Friday, February 18, 2005
Mr. Jank wrote a letter to the editor disputing my characterization of the group People for the Ethical Treatment of Animals. He uses space to take on issues I never raised. He puts words in my mouth, words that are only in his imagination and not on the page that contained my original column.

Jank uses a translation of Thomas Aquinas that he himself made. He also hypes a book he is writing (has written?) which he claims will humble me. He obviously doesn't know me very well if he thinks he can accomplish that.

Jank should take a deep breath and stop hyperventilating long enough for his head to clear. Let's take a look at what I said, what Jank inferred from that, where he went wrong and we might be able to clear the air a smidgen.

Jank spends a considerable amount of time and effort proving that animals shouldn't be mistreated. I never said they should so you can throw out every word he devoted to that evidence -- it is merely excess verbiage that serves no purpose in the discussion except to cloud the issue.

Likewise the quote from Nicolai Harmann and Thomas Aquinas -- they have nothing to do with anything I said so I won't waste space responding.

I said that PETA was a fringe group that was similar to groups like the Earth Liberation Front and the Animal Liberation Front, I never said that PETA members were wacko extremists with a ditzy message. I would ask Jank how ethical he thought it was to tell people that I said something I did not, is that the level of ethics he thinks I should aspire to?

Is PETA a fringe group? Well their founder has been quoted as saying that humans are no different from animals and many members of PETA have repeated the same thing. I dispute that and so does most of the population.

Most people, I among them, believe that animals should be treated well and not abused but that using animals to produce milk, meat and other products is not abuse.

Most of the population would agree that humans possess an ineffable spark of something, call it the soul, animals lack.

PETA argues that animals are sentient and therefore should not be used for food. Again, most of the population at large do not agree with that assessment, the proof is in the numbers of people who claim to be vegetarian or vegan opposed to those who eat meat, which group is larger?

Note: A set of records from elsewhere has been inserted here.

Machine-learning estimates for possibly hypothetical materials (not calculations).

ML-r²SCAN predicts that La2NiIn (P4/mmm) has a heat of formation of -0.4 eV/atom.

Predictions of a model fitted to DFT for possibly hypothetical materials (not simulated directly):

With ML-r2SCAN+rVV10, we obtain for Mg2Zn4Cd3Te3S6 (space group No. 4) a modulus of rigidity (G) of 21.0 GPa.

With ML-r2SCAN+rVV10, we obtain for Pt(100) (Fm-3m)/La2Zr2O7(110) (Fd-3m) (remark: this method failed a lab check) a work of separation of 1.11 J m-2.

Calculations on BaY2Si2O7F2 (space group No. 2) with ML-r²SCAN yield a predicted Eg of 5.90 eV.

With ML-HSE06 + SOC, we obtain for Al0.4375Ga0.5625Sb/CdS0.3125Te0.6875 on GaSb(001) (remark: this method failed a lab check) a ΔEv (Al0.4375Ga0.5625Sb relative to CdS0.3125Te0.6875) of 0.67 eV.

With ML-r2SCAN+rVV10, we obtain for Cs4Li3Hf4AgTe3S9 (space group No. 2) a r2SCAN-BTE orientationally averaged lattice thermal conductivity at 300 K in the isotopically pure limit of 0.97 W m-1 K-1.

Calculations on antisite magnesium on the lanthanum sublattice in MgLa2O4 (space group No. 63) with ML-HSE06 (remark: further charges may be stable) yield a (+/0) level relative to the valence band maximum of 0.65 eV.

With ML-r²SCAN, we obtain for lanthanum silicon oxide glass (La0.61Si0.39O1.695) (remark: a learned potential made the glass) an energy of formation per atom of -3.45 eV per atom.

Calculations on NbIr3 on F-terminated diamond(001) with ML-r2SCAN with HSE06 band edges (remark: this method failed a lab check) yield a ΦBn of 1.27 eV.

With ML-r²SCAN, we obtain for the (130) surface of TlAgSc2Te4 (space group Cmcm) an ionization potential of 4.86 eV.

With ML-r²SCAN, we obtain for C9H3N3 (space group No. 4) an electronic part of the relative permittivity (εel) of 3.24.

Calculations on O migration by the vacancy mechanism in ZnSiO3 (space group R-3) (charge: -2, path: the easiest) with ML-HSE06 on a learned potential's paths yield a diffusion barrier of 1.02 eV.

With an ML model of the study of adsorption in HSE06 (starting from r2SCAN's structures), we obtain for the CuBeVO4(010) surface (space group No. 63) an adsorption energy E_ads of H2O calculated with the HSE06 hybrid functional of -0.69 eV.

How small a percentage of the population does a group have to be to be considered fringe? How far away from the core beliefs of their fellow citizens do a group's ideas have to be before they are considered out of the mainstream? Unfortunately neither I, nor anyone else, can answer those questions with any degree of authority, it is a matter of opinion and in my opinion PETA is small enough and their beliefs far enough away from the mainstream to merit the label "fringe".

Jank claims my column is callously un-Christian yet he offers no evidence to support that contention, perhaps he extrapolated that conclusion from evidence that only exists in his head since the foundation for it doesn't exist in my original work.

If Jank wants to publish a book on ethics I applaud his efforts but perhaps he should let someone check it for logical fallacies. If his book is anything like his letter to the editor the logic in it is probably not unassailable.